I've always thought I was much too frugal for gambling. Throwing money away in mass quantities never appealed to me much. I never thought that buying lottery tickets was being a good steward of my money.
(However, as a side note I would like to say that Melissa can play the lottery all she wants because when she wins, she and Jenn are going to open up an orphanage in Ukraine and I will get to come play in it. Play on, Melissa; play on.)
I think that although I may have strong convictions in that regard, I am still going to have to stay far away from slot machines.
This is how I came to that conclusion.
I am a big fan of Coke Zero Cherry. And once I get fixated on a drink, well, that is just what I want. Sally Albright wanted her dressing on the side and I want cherry in my coke. Is that really too much to ask? Until FSU starts putting Pepsi in the coke machines, I will just keep finding Coke Zero Cherries. I really don't like anything else that is in them. Well, I was getting ready to go to Russian lit, my most favorite class, and I knew that I was really going to need some caffeine to keep me awake. So, I walked over to the Rovetta building to coke machine row, where seven beautiful coke machines are available for service. I placed my five quarters in and hit "Coke Zero Cherry." Sold out. So I went to the next one. Sold out. #3...4...5, they were all sold out. After #6 I started to get worried. I put in my five quarters in lucky number seven and pushed "Coke Zero Cherry." The dismal red button lit up. No luck. So, I hit "coin return" for the seveth pathetic time. Then, to my surprise, six, not five quarters slid of the machine.

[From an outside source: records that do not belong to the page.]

Reflected daylight has the CIELAB coordinates L* 55, a* 4, b* 7, which is grey.

These are the most prominent peaks of the mean ε₂ between bands below 10 eV, after smoothing by 0.1 eV.

| Energy (eV) | ε₂ |
| --- | --- |
| 1.58 | 6.80 |
| 8.00 | 2.07 |

### Energy loss and films

A fast electron loses energy in proportion to −Im(1/ε), which peaks at a plasmon, where ε₁ passes through zero. A peak at which ε₁ stays far from zero comes from transitions between bands, and the main plasmon can lie above the range shown. Local fields, which are left out, move such peaks.

The loss function of the mean permittivity, as fast electrons would see it at small angles, smoothed by 0.1 eV.

| Peak (eV) | −Im(1/ε) | ε₁ there | ε₂ there |
| --- | --- | --- | --- |
| 17.78 | 1.41 | 0.29 | 0.56 |

A free-standing film of thickness d passes the share |(1 − r²) e^(iδ) / (1 − r² e^(2iδ))|² of the light, with r = (√ε − 1)/(√ε + 1) and δ = 2π √ε d/λ. The table gives it in %, for the mean permittivity.

| Wavelength (nm) | 5 nm | 20 nm | 50 nm |
| --- | --- | --- | --- |
| 193 | 78.7 | 44.0 | 15.3 |
| 248 | 75.8 | 38.8 | 11.8 |
| 355 | 77.7 | 42.4 | 17.1 |
| 405 | 78.2 | 43.1 | 17.8 |
| 486 | 79.7 | 45.8 | 20.4 |
| 589 | 79.3 | 45.1 | 20.0 |
| 656 | 77.7 | 42.4 | 17.9 |
| 1064 | 83.3 | 51.8 | 26.3 |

"Must have been chance," I thought. "Someone left their quarter in there."
But in the back of my mind I knew I had heard six quarters hit the bottom of the coin return. There was only one way to find out if I was predestined to get another extra quarter. I picked up my five original quarters (with lucky number six safe in my pocket), and stuck them in again.
"Alright," I thought. "Big money, big money!"
My eyes grew twice their normal size as I watched six quarters fall into my hand. My head started screaming, "I won! I won!" Something momentarily took over my body. I had to do it again. Somehow my logical brain was replaced by this greedy monster who wanted nothing more except to get another extra quarter. "Win the jackpot, Calyn." I would have played all day. (Well, I'm sure at some point I would have realized that to keep doing it would be stealing from the Coca Cola company, but we hadn't gotten to that point yet.) But as I placed my quarters in for the third time and hit "coin return" nothing happened. Only my five original quarters came out. Something clicked in my head. My normal, logical self returned. I slapped myself. "Get a hold of yourself, Calyn."
It was at that point that I realized I would never be visiting the state of Nevada. The first and most obvious reason of course being the aliens, but I think that the Danny Ocean in me would not be able to control myself in the Mirage. I think I'll just keep playing Texas Hold 'Em with M&M's.
4 comments:
I'm scared.
I'm laughing.
I'm a little teapot.
And I'm wondering....where exactly is this machine?$$$$$$$???